Edward J. Kincade Sentenced for Faking Fed Background Checks

Edward J. Kincade, 63, of Guyton, Ga., is headed to jail for cooking the books on national security. The former contractor for the U.S. Office of Personnel Management (OPM) was sentenced today to 60 days behind bars for falsifying more than 30 federal background investigations—lying about conducting interviews and reviewing records that never happened. The case, prosecuted by U.S. Attorney Channing D. Phillips, exposes a crack in the foundation of America’s security clearance system.

Kincade, who worked under contract through USIS—formerly U.S. Investigations Services Inc.—pleaded guilty in August 2016 in the U.S. District Court for the District of Columbia to making a false statement. He was sentenced by Judge Randolph D. Moss. Beyond jail time, Kincade will serve three years of supervised release, including six months under home detention, complete 100 hours of community service, and repay the federal government $264,312 in restitution.
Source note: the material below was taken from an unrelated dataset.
predicting no change. On Si its +1/0 levels were on average 0.31 eV too low (28%), and its 0/−1 levels 0.13 eV too high (12%). On SiC those of a C adatom over a second-layer C, which may not be the measured centre, were 2.01 eV too high (62%). Against 46 measured levels of main-group defects in bulk crystals, placed in the middle of such stacks' channels, HSE06 gave a value for 43, and was 0.13 eV off on average (7% of the gap). That missed our marks, but beat predicting no change between like cases. Against 24 measured levels of transition metals placed likewise, HSE06 was 0.18 eV off on average (13% of the gap). That passed our check. Against 9 measured levels in insulators, which are less surely assigned, HSE06 gave a value for 7, and was 0.54 eV off on average (8% of the insulator's calculated gap), mostly too low. That missed our marks, but beat predicting no change between like cases. Against 36 measured valence offsets at insulators, HSE06 was 0.73 eV off on average (36% of their size), mostly too low. That missed our marks, but beat predicting no change between like cases. HSE06's isotropic hyperfine couplings were a median of 22% from 9 measured ones. That missed our marks, but beat predicting no change between like cases. For monoclinic HfO₂(001) on amorphous SiO₂, the HSE06 barrier for holes from monoclinic HfO₂ into amorphous SiO₂, as a mean over its interfaces, is 0.44 eV (43%) under the median of 2 laboratories' measurements."], "members": [{"member": "2 F", "note": "At mid-gap HSE06 has the charge +2 when bare, and 0 with the passivant. Bare: In r²SCAN the search found a lower electronic state for charge −2, whose energy is given without a relaxation of its own. Bare: In HSE06's charge +2 every held start rebonded, so that the defect left the site at which it was made, or spread into the glass. A level to a charge that stayed includes that rearrangement, which needn't be undone when the carrier returns. Bare: In charge +2 the atoms ended in different forms in HSE06 and r²SCAN, so part of their difference is one of structure. With the passivant: In HSE06 these atoms have left their sites in the clean stack, by up to 2.1 Å: in charge 0, −1 and −2, Si152. The energies and levels of such a charge include that rearrangement.", "HSE06": -6.04, "HISS": -6.13, "r²SCAN": -7.64}, {"member": "N", "note": "At mid-gap HSE06 has the charge +2 when bare, and −1 with the passivant. Bare: In r²SCAN the search found a lower electronic state for charge −2, whose energy is given without a relaxation of its own. Bare: In HSE06's charge +2 every held start rebonded, so that the defect left the site at which it was made, or spread into the glass. A level to a charge that stayed includes that rearrangement, which needn't be undone when the carrier returns. Bare: In charge +2 the atoms ended in different forms in HSE06 and r²SCAN, so part of their difference is one of structure. With the passivant: In HSE06 the search found a lower electronic state for charge +3, whose energy is given without a relaxation of its own. With the passivant: In r²SCAN the search found a lower electronic state for charge +3, whose energy is given without a relaxation of its own. With the passivant: In HSE06 these atoms have left their sites in the clean stack, by up to 2.5 Å: in charge +3, N268, O138, O233 and O244; in charge +2, O138, O233 and O244; in charge +1, O138. The energies and levels of such a charge include that rearrangement.", "HSE06": 2.24, "HISS": 2.66, "r²SCAN": 0.53}], "agreement": {"margin": 0.05, "all methods": {"on_each_member's_sign": {"agree": 2, "disagree": 0}, "on_each_pair's_order": {"agree": 1, "disagree": 0}}, "HISS against HSE06": {"on_each_member's_sign": {"agree": 2, "disagree": 0}, "on_each_pair's_order": {"agree": 1, "disagree": 0}, "mean_difference": 0.165, "mean_absolute_difference_as_percent_of_the_mean_size": 6.2, "mean_absolute_difference_in_changes_between_members_as_percent_of_their_mean_size": 6.2}, "r²SCAN against HSE06": {"on_each_member's_sign": {"agree": 2, "disagree": 0}, "on_each_pair's_order": {"agree": 1, "disagree": 0}, "mean_difference": -1.65, "mean_absolute_difference_as_percent_of_the_mean_size": 40.0, "mean_absolute_difference_in_changes_between_members_as_percent_of_their_mean_size": 1.3}}}, {"quantity": "the level 0/−1 with the passivant, in eV over the valence edge of monoclinic HfO₂", "methods_and_checks": ["Plane-wave PAW DFT, with waves that fade out about a cutoff of 510 eV and end at 561, the one k-point (¼, ¼, ¼) and 0.01 eV of Gaussian smearing. The meta-GGA r²SCAN and the screened hybrid HSE06 each relaxed all the atoms, at a fixed lattice. The learned potential PET-MAD proposed the forms. Each defect is in its lowest held charge, and a group such as OH is whole unless a note says otherwise. A layer's band edges are calculated apart, in the same functional on a k-mesh, and lined up by the potential at its inner atoms. They are the bulk material's, and lack a thin layer's confinement, though a monolayer's are those of the lone sheet. A crystal's have r²SCAN's shift from spin–orbit coupling, which nothing else has, and a glass's lie in the tails of its bands. Against 10 measured activation energies of H₂'s reaction with dangling bonds and of the H's loss, with zero-point terms, HSE06 was 0.35 eV off on average (16% of their size). That missed our marks, but beat predicting no change between like cases. The others' mean misses were: HISS 0.36 eV (17%), r²SCAN 0.39 eV (18%). At the Si and Ge of a channel, its barriers counted from H₂ in the gas were on average 0.33 eV too low (21%), and its energies to free an H atom 0.48 eV too high (18%). Those are all in Si, SiGe, SiC or SiO₂, and no other material's, passivant's or step's energy was checked. r²SCAN's anharmonic X–H stretches were on average 2.2% from 12 measured ones, some of them on free surfaces. That missed our marks, but beat predicting no change between like cases. Against 10 measured levels of dangling bonds at Si and SiC under SiO₂, HSE06 was 0.58 eV off on average (28% of the gap). That failed our check, as it did no better between like cases than predicting no change. On Si its +1/0 levels were on average 0.31 eV too low (28%), and its 0/−1 levels 0.13 eV too high (12%). On SiC those of a C adatom over a second-layer C, which may not be the measured centre, were 2.01 eV too high (62%). Against 46 measured levels of main-group defects in bulk crystals, placed in the middle of such stacks' channels, HSE06 gave a value for 43, and was 0.13 eV off on average (7% of the gap). That missed our marks, but beat predicting no change between like cases. Against 24 measured levels of transition metals placed likewise, HSE06 was 0.18 eV off on average (13% of the gap). That passed our check. Against 9 measured levels in insulators, which are less surely assigned, HSE06 gave a value for 7, and was 0.54 eV off on average (8% of the insulator's calculated gap), mostly too low. That missed our marks, but beat predicting no change between like cases. Against 36 measured valence offsets at insulators, HSE06 was 0.73 eV off on average (36% of their size), mostly too low. That missed our marks, but beat predicting no change between like cases. HSE06's isotropic hyperfine couplings were a median of 22% from 9 measured ones. That missed our marks, but beat predicting no change between like cases. For monoclinic HfO₂(001) on amorphous SiO₂, the HSE06 barrier for holes from monoclinic HfO₂ into amorphous SiO₂, as a mean over its interfaces, is 0.44 eV (43%) under the median of 2 laboratories' measurements."], "members": [{"member": "2 F", "note": "In HSE06 these two charges are never the lowest together. Bare: In r²SCAN the search found a lower electronic state for charge −2, whose energy is given without a relaxation of its own. Bare: In HSE06's charge +2 every held start rebonded, so that the defect left the site at which it was made, or spread into the glass. A level to a charge that stayed includes that rearrangement, which needn't be undone when the carrier returns. Bare: In charge +2 the atoms ended in different forms in HSE06 and r²SCAN, so part of their difference is one of structure. With the passivant: In HSE06 these atoms have left their sites in the clean stack, by up to 2.1 Å: in charge 0, −1 and −2, Si152. The energies and levels of such a charge include that rearrangement.", "HSE06": 5.47, "HISS": 6.12, "TASK": 5.29, "r²SCAN": 4.6}, {"member": "N", "note": "In HSE06 these two charges are never the lowest together. Bare: In r²SCAN the search found a lower electronic state for charge −2, whose energy is given without a relaxation of its own. Bare: In HSE06's charge +2 every held start rebonded, so that the defect left the site at which it was made, or spread into the glass. A level to a charge that stayed includes that rearrangement, which needn't be undone when the carrier returns. Bare: In charge +2 the atoms ended in different forms in HSE06 and r²SCAN, so part of their difference is one of structure. With the passivant: In HSE06 the search found a lower electronic state for charge +3, whose energy is given without a relaxation of its own. With the passivant: In r²SCAN the search found a lower electronic state for charge +3, whose energy is given without a relaxation of its own. With the passivant: In HSE06 these atoms have left their sites in the clean stack, by up to 2.5 Å: in charge +3, N268, O138, O233 and O244; in charge +2, O138, O233 and O244; in charge +1, O138. The energies and levels of such a charge include that rearrangement.", "HSE06": 2.17, "HISS": 2.84, "TASK": 1.56, "r²SCAN": 1.44}], "agreement": {"margin": 0.05, "all methods": {"on_each_member's_sign": {"agree": 2, "disagree": 0}, "on_each_pair's_order": {"agree": 1, "disagree": 0}}, "HISS against HSE06": {"on_each_member's_sign": {"agree": 2, "disagree": 0}, "on_each_pair's_order": {"agree": 1, "disagree": 0}, "mean_difference": 0.66, "mean_absolute_difference_as_percent_of_the_mean_size": 17.3, "mean_absolute_difference_in_changes_between_members_as_percent_of_their_mean_size": 0.6}, "TASK against HSE06": {"on_each_member's_sign": {"agree": 2, "disagree": 0}, "on_each_pair's_order":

Between August 2011 and September 2012, Kincade signed off on Reports of Investigation claiming he had verified details through source interviews and document reviews. The truth? He fabricated the work. These weren’t routine checks—they were critical vetting procedures for federal employees and contractors requiring access to classified information, public trust positions, and national security-sensitive roles.
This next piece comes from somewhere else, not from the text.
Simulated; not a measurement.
{"formula": "CsCdZnF6", "space_group": "Imma", "property": "relaxed structure and formation energy", "method": {"name": "r²SCAN", "program": "dft", "known_error": "On oxides and halides in our tests, it missed measured formation enthalpies by 0.07 eV per atom and volumes by 1% on average. Its competing phases and elements may have used any of our builds. Put on one zero, their energies agreed within 0.13 meV per atom in nine of ten, but about one magnetic run in fifty ended in another state."}, "notes": ["A learned potential took the relaxation's first steps, and DFT finished it. No distortion of lower symmetry was looked for, except any that an order of spins or orbitals brings, so the crystal may be unstable against one.", "The hull is built from a list of measured and predicted phases of these elements, in the same method. Most of those were relaxed by a learned potential and then loosely by DFT, which in a few left the potential's cell as it was.", "The states at the Fermi level are averaged over about 0.1 eV.", "A label such as F1 counts that element's sites, in the structure's order.", "The formation energy is relative to bcc Cs, hcp Cd, hcp Zn and F₂ molecules.", "Our list of phases has no other structure of this formula, so none was compared.", "Without a U, r²SCAN can turn an insulating oxide or halide with moments into a metal.", "r²SCAN can give a metal moments that are too large, or that the real one lacks, and can choose the wrong order."], "structure": {"cell": {"a": 7.63, "b": 7.676, "c": 10.411}, "sites": [["Cs", "4e", 0, 0.25, 0.601], ["Cd", "4a", 0, 0, 0], ["Zn", "4c", 0.25, 0.25, 0.25], ["F", "4e", 0, 0.25, 0.2834], ["F", "4e", 0, 0.25, 0.9033], ["F", "16j", 0.2257, 0.0721, 0.1205]], "relaxed_in": "r²SCAN", "before_relaxation": {"source": "a calculated one from the Alexandria database", "space_group": "Imma", "cell": {"a": 7.707, "b": 7.842, "c": 10.712}, "sites": [["Cs", "4e", 0, 0.25, 0.6048], ["Cd", "4a", 0, 0, 0], ["Zn", "4c", 0.25, 0.25, 0.25], ["F", "4e", 0, 0.25, 0.2901], ["F", "4e", 0, 0.25, 0.9049], ["F", "16j", 0.2225, 0.07, 0.1215]]}}, "values": {"formation_energy_eV_per_atom": -2.398, "energy_above_hull_meV_per_atom": 22, "cohesive_energy_eV_per_atom": 3.34, "band_gap_eV": 0.0, "states_at_fermi_level_per_eV_per_atom": 0.25, "unenhanced_sommerfeld_coefficient_mJ_per_K2_per_mol_of_atoms": 0.59, "density_g_per_cm3": 4.63, "volume_Å3_per_atom": 16.94, "magnetic_order": "ferromagnetic", "kind_of_order_is_decided_in_this_method": true, "net_moment_μB_per_formula_unit": 1.0, "dimensions_of_bonding": 3, "is_polar": false, "nearest_neighbours_Å": {"Zn–F": 1.93, "Cd–F": 2.17, "Cs–F": 3.15}, "neighbours": {"Cs": "10 F at 3.15 to 3.40 Å [2 more F at 3.82 Å]", "Cd": "6 F (2 at 2.17 and 4 at 2.20 Å) [CdF₆ octahedron, angles 77 to 103°]", "Zn": "6 F (4 at 1.93 and 2 at 1.94 Å) [ZnF₆ octahedron]", "F1": "2 Zn at 1.94 Å (159° apart) and 1 Cs at 3.31 Å", "F2": "2 Cd at 2.17 Å (125° apart) and 1 Cs at 3.15 Å", "F3": "1 Zn at 1.93 Å, 1 Cd at 2.20 Å (Zn–F–Cd 131°) and 2 Cs at 3.25 and 3.40 Å"}, "shortest_distances_of_other_pairs_Å": {"Cd–Zn": 3.75, "Zn–Zn": 3.81, "Cd–Cd": 3.84}, "lowest_mixture_of_other_formulas": [{"formula": "CsZn2F6", "space_group": "Fd-3m", "share_of_atoms": 0.5, "formation_energy_eV_per_atom": -2.483, "structure_is_by_analogy": true}, {"formula": "CdF2", "space_group": "Fm-3m", "share_of_atoms": 0.25, "formation_energy_eV_per_atom": -2.495, "structure_is_from": "the Materials Project"}, {"formula": "CsCdF3", "space_group": "Pm-3m", "share_of_atoms": 0.139, "formation_energy_eV_per_atom": -2.729, "structure_is_from": "the Materials Project"}, {"formula": "CsF3", "space_group": "R-3m", "share_of_atoms": 0.111, "formation_energy_eV_per_atom": -1.58, "structure_is_from": "our own calculations"}], "energy_above_that_mixture_meV_per_atom": 22}, "notes_on_the_results": {"notes": ["Through its 6 F, Cd shares corners with 2 Cd (Cd–F–Cd 125°) and 4 Zn. Through its 6 F, Zn shares corners with 4 Cd and 2 Zn (Zn–F–Zn 159°). That count leaves out Cs.", "It has no gap, as the valence and conduction bands overlap, by at least 0.47 eV."]}, "run_times": {"relaxation_and_ground_state": ["The learned potential PET-MAD, first guess at the structure, which DFT may not use (18 atoms): 10 s on 4 vCPUs (AMD EPYC).", "r²SCAN single point, 4 runs (18 atoms): from 21 s (4×4×4 k-mesh, light settings) to 33 s (4×4×4 k-mesh, spin-polarised, light settings) on 4 vCPUs (Intel Xeon), summing to 1.9 min.", "r²SCAN single point, 11 runs (spin-polarised): from 15 s (36 atoms, 32 k-points, light settings) to 4.5 min (72 atoms, 96 k-points) on 16 vCPUs (Intel Xeon), summing to 9.9 min.", "r²SCAN relaxation, 2 runs (spin-polarised): 24 s (36 atoms, 64 k-points, 4 steps) and 25 s (18 atoms, 5×5×5 k-mesh, 6 steps) on 16 vCPUs (Intel Xeon).", "r²SCAN single point with band energies, 2 runs (18 atoms, 384 k-points, spin-polarised): 30 s (bands at 24 k-points) and 52 s (bands at 153 k-points) on 16 vCPUs (Intel Xeon).", "Together these used 3.4 vCPU-hours."]}}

His fraud forced the Federal Investigative Services—now the National Background Investigations Bureau—to reopen and rework dozens of compromised investigations. The cost: a minimum of $264,312 in taxpayer funds wasted on backtracking through Kincade’s lies. The bureau’s integrity assurance program, which includes audits and verification protocols, ultimately caught the falsifications—proving that oversight, however belated, still works.

This isn’t an isolated breach. Since 2008, the U.S. Attorney’s Office for D.C. has prosecuted 24 individuals—including 22 background investigators and two record checkers—for similar fraud. Kincade’s case adds to a growing pattern of contractors cutting corners on national security work, raising alarms about accountability in the billion-dollar vetting industry.

Federal Investigative Services employs roughly 5,400 field investigators who conduct over two million background checks a year. In fiscal 2015 alone, more than 600,000 involved access to classified data. Each report relies on verified interviews and documentation. When someone like Kincade shortcuts the process, they don’t just break the law—they risk the safety of the entire system.